## Goal of the exercise
Write all of the lines below out again, exactly as they stand.

*** Given information ***

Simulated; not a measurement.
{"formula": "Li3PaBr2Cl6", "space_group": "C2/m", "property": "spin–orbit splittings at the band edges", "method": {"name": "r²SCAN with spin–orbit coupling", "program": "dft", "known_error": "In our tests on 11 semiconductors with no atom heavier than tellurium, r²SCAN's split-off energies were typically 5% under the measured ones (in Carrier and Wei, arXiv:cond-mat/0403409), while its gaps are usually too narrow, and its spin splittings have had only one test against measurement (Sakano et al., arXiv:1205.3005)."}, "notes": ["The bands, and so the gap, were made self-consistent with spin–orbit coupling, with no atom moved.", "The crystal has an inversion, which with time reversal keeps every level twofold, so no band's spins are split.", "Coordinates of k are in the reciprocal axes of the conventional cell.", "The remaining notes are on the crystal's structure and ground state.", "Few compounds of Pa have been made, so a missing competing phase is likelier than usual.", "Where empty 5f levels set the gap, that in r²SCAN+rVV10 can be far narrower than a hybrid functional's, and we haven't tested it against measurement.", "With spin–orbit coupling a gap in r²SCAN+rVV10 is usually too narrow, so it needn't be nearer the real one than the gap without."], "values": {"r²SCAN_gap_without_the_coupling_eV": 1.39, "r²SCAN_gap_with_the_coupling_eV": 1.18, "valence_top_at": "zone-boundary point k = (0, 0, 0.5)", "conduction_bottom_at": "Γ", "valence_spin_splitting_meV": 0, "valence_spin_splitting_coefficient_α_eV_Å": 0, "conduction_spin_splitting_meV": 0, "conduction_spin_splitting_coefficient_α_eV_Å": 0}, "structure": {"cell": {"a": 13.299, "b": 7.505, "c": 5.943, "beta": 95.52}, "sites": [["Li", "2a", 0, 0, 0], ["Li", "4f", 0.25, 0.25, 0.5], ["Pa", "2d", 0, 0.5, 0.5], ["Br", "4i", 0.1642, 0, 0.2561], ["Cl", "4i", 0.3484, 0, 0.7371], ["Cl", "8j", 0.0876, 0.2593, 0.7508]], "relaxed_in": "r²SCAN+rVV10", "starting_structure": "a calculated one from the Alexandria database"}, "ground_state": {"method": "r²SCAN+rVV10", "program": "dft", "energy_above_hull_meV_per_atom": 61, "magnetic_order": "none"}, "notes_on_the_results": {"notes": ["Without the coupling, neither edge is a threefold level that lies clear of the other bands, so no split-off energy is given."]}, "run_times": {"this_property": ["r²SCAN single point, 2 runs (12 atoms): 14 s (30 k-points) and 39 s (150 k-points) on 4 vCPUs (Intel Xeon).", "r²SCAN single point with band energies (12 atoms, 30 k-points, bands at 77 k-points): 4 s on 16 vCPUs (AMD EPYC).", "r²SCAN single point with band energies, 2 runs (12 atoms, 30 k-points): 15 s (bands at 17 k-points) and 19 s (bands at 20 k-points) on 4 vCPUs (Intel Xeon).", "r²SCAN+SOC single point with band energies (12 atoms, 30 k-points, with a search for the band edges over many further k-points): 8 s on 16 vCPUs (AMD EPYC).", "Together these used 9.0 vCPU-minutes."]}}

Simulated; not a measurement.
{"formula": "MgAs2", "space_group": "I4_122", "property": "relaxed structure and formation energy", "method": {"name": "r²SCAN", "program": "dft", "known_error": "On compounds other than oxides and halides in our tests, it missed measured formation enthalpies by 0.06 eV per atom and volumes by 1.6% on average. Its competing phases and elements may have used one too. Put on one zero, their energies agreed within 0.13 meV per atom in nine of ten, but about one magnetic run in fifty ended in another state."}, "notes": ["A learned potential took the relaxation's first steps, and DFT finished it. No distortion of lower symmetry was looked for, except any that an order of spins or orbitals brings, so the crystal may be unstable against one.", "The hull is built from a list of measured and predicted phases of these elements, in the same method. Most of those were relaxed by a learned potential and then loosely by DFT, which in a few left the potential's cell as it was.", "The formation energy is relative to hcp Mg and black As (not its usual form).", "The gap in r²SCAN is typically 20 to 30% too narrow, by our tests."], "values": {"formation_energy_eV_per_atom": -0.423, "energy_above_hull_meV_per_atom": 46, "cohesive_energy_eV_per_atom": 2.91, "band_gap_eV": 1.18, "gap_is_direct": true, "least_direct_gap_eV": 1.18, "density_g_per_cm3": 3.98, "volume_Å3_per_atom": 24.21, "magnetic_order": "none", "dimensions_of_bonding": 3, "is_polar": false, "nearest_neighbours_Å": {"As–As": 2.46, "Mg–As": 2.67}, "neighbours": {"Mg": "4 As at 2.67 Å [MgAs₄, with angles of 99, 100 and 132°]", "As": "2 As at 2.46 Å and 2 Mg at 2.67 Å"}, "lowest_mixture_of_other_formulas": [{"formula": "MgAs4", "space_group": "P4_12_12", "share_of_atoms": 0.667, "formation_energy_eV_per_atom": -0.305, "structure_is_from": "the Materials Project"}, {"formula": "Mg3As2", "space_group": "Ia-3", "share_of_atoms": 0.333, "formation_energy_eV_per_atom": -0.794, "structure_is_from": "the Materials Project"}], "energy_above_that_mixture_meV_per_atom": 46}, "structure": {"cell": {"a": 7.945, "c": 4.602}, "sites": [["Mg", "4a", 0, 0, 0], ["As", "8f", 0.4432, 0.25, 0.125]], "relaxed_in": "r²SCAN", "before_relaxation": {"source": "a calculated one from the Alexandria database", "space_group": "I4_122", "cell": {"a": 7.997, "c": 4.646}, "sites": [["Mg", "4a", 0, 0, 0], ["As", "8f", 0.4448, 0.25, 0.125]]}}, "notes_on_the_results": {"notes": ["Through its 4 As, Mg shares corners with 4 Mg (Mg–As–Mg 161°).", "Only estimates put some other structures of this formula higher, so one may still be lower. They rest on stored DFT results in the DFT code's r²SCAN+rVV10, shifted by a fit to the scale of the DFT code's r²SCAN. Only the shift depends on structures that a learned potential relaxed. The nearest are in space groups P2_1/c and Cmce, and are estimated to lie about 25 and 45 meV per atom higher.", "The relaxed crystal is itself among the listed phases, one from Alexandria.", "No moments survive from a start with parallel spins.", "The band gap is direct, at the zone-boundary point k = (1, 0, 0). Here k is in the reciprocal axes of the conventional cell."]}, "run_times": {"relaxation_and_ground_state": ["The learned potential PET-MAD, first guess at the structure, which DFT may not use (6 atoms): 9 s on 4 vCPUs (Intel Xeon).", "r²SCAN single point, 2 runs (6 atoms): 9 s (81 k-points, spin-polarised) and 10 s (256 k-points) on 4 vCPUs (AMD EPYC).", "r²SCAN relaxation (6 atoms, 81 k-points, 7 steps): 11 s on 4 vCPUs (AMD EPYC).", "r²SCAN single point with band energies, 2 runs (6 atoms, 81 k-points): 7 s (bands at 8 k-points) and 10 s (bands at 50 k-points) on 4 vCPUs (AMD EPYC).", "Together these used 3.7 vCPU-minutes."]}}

*** End of Given information ***

## Answer to the exercise
Simulated; not a measurement.
{"formula": "Li3PaBr2Cl6", "space_group": "C2/m", "property": "spin–orbit splittings at the band edges", "method": {"name": "r²SCAN with spin–orbit coupling", "program": "dft", "known_error": "In our tests on 11 semiconductors with no atom heavier than tellurium, r²SCAN's split-off energies were typically 5% under the measured ones (in Carrier and Wei, arXiv:cond-mat/0403409), while its gaps are usually too narrow, and its spin splittings have had only one test against measurement (Sakano et al., arXiv:1205.3005)."}, "notes": ["The bands, and so the gap, were made self-consistent with spin–orbit coupling, with no atom moved.", "The crystal has an inversion, which with time reversal keeps every level twofold, so no band's spins are split.", "Coordinates of k are in the reciprocal axes of the conventional cell.", "The remaining notes are on the crystal's structure and ground state.", "Few compounds of Pa have been made, so a missing competing phase is likelier than usual.", "Where empty 5f levels set the gap, that in r²SCAN+rVV10 can be far narrower than a hybrid functional's, and we haven't tested it against measurement.", "With spin–orbit coupling a gap in r²SCAN+rVV10 is usually too narrow, so it needn't be nearer the real one than the gap without."], "values": {"r²SCAN_gap_without_the_coupling_eV": 1.39, "r²SCAN_gap_with_the_coupling_eV": 1.18, "valence_top_at": "zone-boundary point k = (0, 0, 0.5)", "conduction_bottom_at": "Γ", "valence_spin_splitting_meV": 0, "valence_spin_splitting_coefficient_α_eV_Å": 0, "conduction_spin_splitting_meV": 0, "conduction_spin_splitting_coefficient_α_eV_Å": 0}, "structure": {"cell": {"a": 13.299, "b": 7.505, "c": 5.943, "beta": 95.52}, "sites": [["Li", "2a", 0, 0, 0], ["Li", "4f", 0.25, 0.25, 0.5], ["Pa", "2d", 0, 0.5, 0.5], ["Br", "4i", 0.1642, 0, 0.2561], ["Cl", "4i", 0.3484, 0, 0.7371], ["Cl", "8j", 0.0876, 0.2593, 0.7508]], "relaxed_in": "r²SCAN+rVV10", "starting_structure": "a calculated one from the Alexandria database"}, "ground_state": {"method": "r²SCAN+rVV10", "program": "dft", "energy_above_hull_meV_per_atom": 61, "magnetic_order": "none"}, "notes_on_the_results": {"notes": ["Without the coupling, neither edge is a threefold level that lies clear of the other bands, so no split-off energy is given."]}, "run_times": {"this_property": ["r²SCAN single point, 2 runs (12 atoms): 14 s (30 k-points) and 39 s (150 k-points) on 4 vCPUs (Intel Xeon).", "r²SCAN single point with band energies (12 atoms, 30 k-points, bands at 77 k-points): 4 s on 16 vCPUs (AMD EPYC).", "r²SCAN single point with band energies, 2 runs (12 atoms, 30 k-points): 15 s (bands at 17 k-points) and 19 s (bands at 20 k-points) on 4 vCPUs (Intel Xeon).", "r²SCAN+SOC single point with band energies (12 atoms, 30 k-points, with a search for the band edges over many further k-points): 8 s on 16 vCPUs (AMD EPYC).", "Together these used 9.0 vCPU-minutes."]}}

Simulated; not a measurement.
{"formula": "MgAs2", "space_group": "I4_122", "property": "relaxed structure and formation energy", "method": {"name": "r²SCAN", "program": "dft", "known_error": "On compounds other than oxides and halides in our tests, it missed measured formation enthalpies by 0.06 eV per atom and volumes by 1.6% on average. Its competing phases and elements may have used one too. Put on one zero, their energies agreed within 0.13 meV per atom in nine of ten, but about one magnetic run in fifty ended in another state."}, "notes": ["A learned potential took the relaxation's first steps, and DFT finished it. No distortion of lower symmetry was looked for, except any that an order of spins or orbitals brings, so the crystal may be unstable against one.", "The hull is built from a list of measured and predicted phases of these elements, in the same method. Most of those were relaxed by a learned potential and then loosely by DFT, which in a few left the potential's cell as it was.", "The formation energy is relative to hcp Mg and black As (not its usual form).", "The gap in r²SCAN is typically 20 to 30% too narrow, by our tests."], "values": {"formation_energy_eV_per_atom": -0.423, "energy_above_hull_meV_per_atom": 46, "cohesive_energy_eV_per_atom": 2.91, "band_gap_eV": 1.18, "gap_is_direct": true, "least_direct_gap_eV": 1.18, "density_g_per_cm3": 3.98, "volume_Å3_per_atom": 24.21, "magnetic_order": "none", "dimensions_of_bonding": 3, "is_polar": false, "nearest_neighbours_Å": {"As–As": 2.46, "Mg–As": 2.67}, "neighbours": {"Mg": "4 As at 2.67 Å [MgAs₄, with angles of 99, 100 and 132°]", "As": "2 As at 2.46 Å and 2 Mg at 2.67 Å"}, "lowest_mixture_of_other_formulas": [{"formula": "MgAs4", "space_group": "P4_12_12", "share_of_atoms": 0.667, "formation_energy_eV_per_atom": -0.305, "structure_is_from": "the Materials Project"}, {"formula": "Mg3As2", "space_group": "Ia-3", "share_of_atoms": 0.333, "formation_energy_eV_per_atom": -0.794, "structure_is_from": "the Materials Project"}], "energy_above_that_mixture_meV_per_atom": 46}, "structure": {"cell": {"a": 7.945, "c": 4.602}, "sites": [["Mg", "4a", 0, 0, 0], ["As", "8f", 0.4432, 0.25, 0.125]], "relaxed_in": "r²SCAN", "before_relaxation": {"source": "a calculated one from the Alexandria database", "space_group": "I4_122", "cell": {"a": 7.997, "c": 4.646}, "sites": [["Mg", "4a", 0, 0, 0], ["As", "8f", 0.4448, 0.25, 0.125]]}}, "notes_on_the_results": {"notes": ["Through its 4 As, Mg shares corners with 4 Mg (Mg–As–Mg 161°).", "Only estimates put some other structures of this formula higher, so one may still be lower. They rest on stored DFT results in the DFT code's r²SCAN+rVV10, shifted by a fit to the scale of the DFT code's r²SCAN. Only the shift depends on structures that a learned potential relaxed. The nearest are in space groups P2_1/c and Cmce, and are estimated to lie about 25 and 45 meV per atom higher.", "The relaxed crystal is itself among the listed phases, one from Alexandria.", "No moments survive from a start with parallel spins.", "The band gap is direct, at the zone-boundary point k = (1, 0, 0). Here k is in the reciprocal axes of the conventional cell."]}, "run_times": {"relaxation_and_ground_state": ["The learned potential PET-MAD, first guess at the structure, which DFT may not use (6 atoms): 9 s on 4 vCPUs (Intel Xeon).", "r²SCAN single point, 2 runs (6 atoms): 9 s (81 k-points, spin-polarised) and 10 s (256 k-points) on 4 vCPUs (AMD EPYC).", "r²SCAN relaxation (6 atoms, 81 k-points, 7 steps): 11 s on 4 vCPUs (AMD EPYC).", "r²SCAN single point with band energies, 2 runs (6 atoms, 81 k-points): 7 s (bands at 8 k-points) and 10 s (bands at 50 k-points) on 4 vCPUs (AMD EPYC).", "Together these used 3.7 vCPU-minutes."]}}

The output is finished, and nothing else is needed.